Happy Days

1974-1984 television comedy set in the 1950s

Happy Days (19741984) was a popular United States television sitcom on the ABC television network about the Cunningham family who lives through the 1950's with help and guidance from the lovable, handsome, and almost superhuman greaser, Fonzie.

Fonzie (Henry Winkler) and Richie (Ron Howard) from Happy Days.
The Cunningham family. Standing are Marion Ross (Marion Cunningham) and Tom Bosley (Howard Cunningham). Seated are Ron Howard (Richie Cunningham) and Erin Moran (Joanie Cunningham).
Pictured are Richie Cunningham's (Ron Howard) friends. Left: Anson Williams (Potsie Weber). Right, top: Donny Most (Ralph Malph), bottom: Henry Winkler (The Fonz, Fonzie, Arthur Fonzarelli).

Season 1


All the Way [1.01]

Richie: We played chess.
Fonzie: You played with her chest?

Howard: What's a Fonzie?
Richie: Arthur Fonzarelli. He dropped out of school.

Richie's Cup Runneth Over [1.03]

Richie: All we had was some beer - in teeny-weeny glasses.
Howard: How many teeny-weeny glasses did you have?
Richie: Seventy-two.
Howard: I think it's time for some teeny-weeny cups of coffee.

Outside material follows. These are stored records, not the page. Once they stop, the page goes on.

First-principles data

Compound	Space group	Functional	Calculated minimum vertical band gap [eV]
ZrSiO4	P63mc	HSE06@PBE	6.463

Ti<sub>5</sub>TaIr<sub>6</sub> (#71) / DFT-r2SCAN / mean Bader basin volume (Ti) 8.8 Å³ / mean Bader basin volume (Ta) 13.9 Å³ / mean Bader basin volume (Ir) 20.3 Å³
Mn<sub>3</sub>Pd<sub>2</sub>Au<sub>3</sub> (#189) / DFT-r2SCAN / mean Bader basin volume (Mn) 11.1 Å³ / mean Bader basin volume (Pd) 17.4 Å³ / mean Bader basin volume (Au) 20.3 Å³
CaY<sub>2</sub>Zn (#123) / DFT-r2SCAN / mean Bader basin volume (Ca) 20.6 Å³ / mean Bader basin volume (Y) 32.8 Å³ / mean Bader basin volume (Zn) 35.0 Å³
Al(HPO<sub>4</sub>)(H<sub>2</sub>PO<sub>4</sub>)·H<sub>2</sub>O (#14) / r2SCAN+rVV10 / mean Bader basin volume (Al) 3.1 Å³ / mean Bader basin volume (H) 1.5 Å³ / mean Bader basin volume (P) 2.7 Å³ / mean Bader basin volume (O) 15.2 Å³
Mg<sub>2</sub>Ag<sub>5</sub>Au<sub>5</sub> (#12) / DFT-r2SCAN / mean Bader basin volume (Mg) 5.8 Å³ / mean Bader basin volume (Ag) 18.0 Å³ / mean Bader basin volume (Au) 21.3 Å³
Pd<sub>4</sub>Ag<sub>3</sub>Al (#139) / DFT-r2SCAN / mean Bader basin volume (Pd) 17.5 Å³ / mean Bader basin volume (Ag) 15.6 Å³ / mean Bader basin volume (Al) 7.4 Å³
BiAlSe<sub>3</sub> (#40) / r2SCAN+rVV10 / mean Bader basin volume (Bi) 24.2 Å³ / mean Bader basin volume (Al) 6.7 Å³ / mean Bader basin volume (Se) 38.3 Å³
Rb<sub>4</sub>La<sub>3</sub>SbS<sub>8</sub> (#166) / r2SCAN+rVV10 / mean Bader basin volume (Rb) 28.2 Å³ / mean Bader basin volume (La) 21.5 Å³ / mean Bader basin volume (Sb) 21.6 Å³ / mean Bader basin volume (S) 34.2 Å³
Mo<sub>2</sub>TeSe<sub>2</sub>S (#156) / r2SCAN+rVV10 / mean Bader basin volume (Mo) 14.1 Å³ / mean Bader basin volume (Te) 27.4 Å³ / mean Bader basin volume (Se) 24.3 Å³ / mean Bader basin volume (S) 22.4 Å³
K<sub>3</sub>Zn<sub>2</sub>SnF<sub>9</sub> (#164) / DFT-r2SCAN / mean Bader basin volume (K) 19.5 Å³ / mean Bader basin volume (Zn) 8.4 Å³ / mean Bader basin volume (Sn) 19.1 Å³ / mean Bader basin volume (F) 15.1 Å³
La<sub>3</sub>Cu<sub>3</sub>Au (#44) / DFT-r2SCAN / mean Bader basin volume (La) 25.5 Å³ / mean Bader basin volume (Cu) 21.9 Å³ / mean Bader basin volume (Au) 27.0 Å³
Mg<sub>6</sub>Sb<sub>2</sub>N (#225) / DFT-r2SCAN / mean Bader basin volume (Mg) 9.0 Å³ / mean Bader basin volume (Sb) 49.6 Å³ / mean Bader basin volume (N) 21.0 Å³
CuMnFeTe<sub>3</sub> (#11) / r2SCAN+rVV10 / mean Bader basin volume (Cu) 14.0 Å³ / mean Bader basin volume (Mn) 12.6 Å³ / mean Bader basin volume (Fe) 13.0 Å³ / mean Bader basin volume (Te) 35.0 Å³
cubic perovskite PbTiO<sub>3</sub> / DFT-r2SCAN / mean Bader basin volume (Pb) 18.5 Å³ / mean Bader basin volume (Ti) 6.7 Å³ / mean Bader basin volume (O) 11.9 Å³
BaRhBiAs (#129) / r2SCAN+rVV10 / mean Bader basin volume (Ba) 28.0 Å³ / mean Bader basin volume (Rh) 19.3 Å³ / mean Bader basin volume (Bi) 37.5 Å³ / mean Bader basin volume (As) 24.9 Å³
BaSr<sub>7</sub>MnTi<sub>7</sub>O<sub>24</sub> (#160) / r2SCAN+U / mean Bader basin volume (Ba) 19.8 Å³ / mean Bader basin volume (Sr) 15.4 Å³ / mean Bader basin volume (Mn) 6.7 Å³ / mean Bader basin volume (Ti) 6.6 Å³ / mean Bader basin volume (O) 12.4 Å³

Guess Who's Coming to Visit [1.04]

Sergeant: [speaking to kids rounded up at an illegal drag race and Howard, who tried to stop it] Ah, it's the children's hour. Now, this isn't a nice way to spend the evening, is it? We could all be home, in our nice little beds, but you had to go out and have a nasty, old drag race. Now, in case you haven't heard lately, drag racing is a no-no in this state. [speaking directly to Howard] Ah. You don't make me very happy, kids. [taps Howard on shoulder] You're a little old for this kinda thing, aren't you, sonny?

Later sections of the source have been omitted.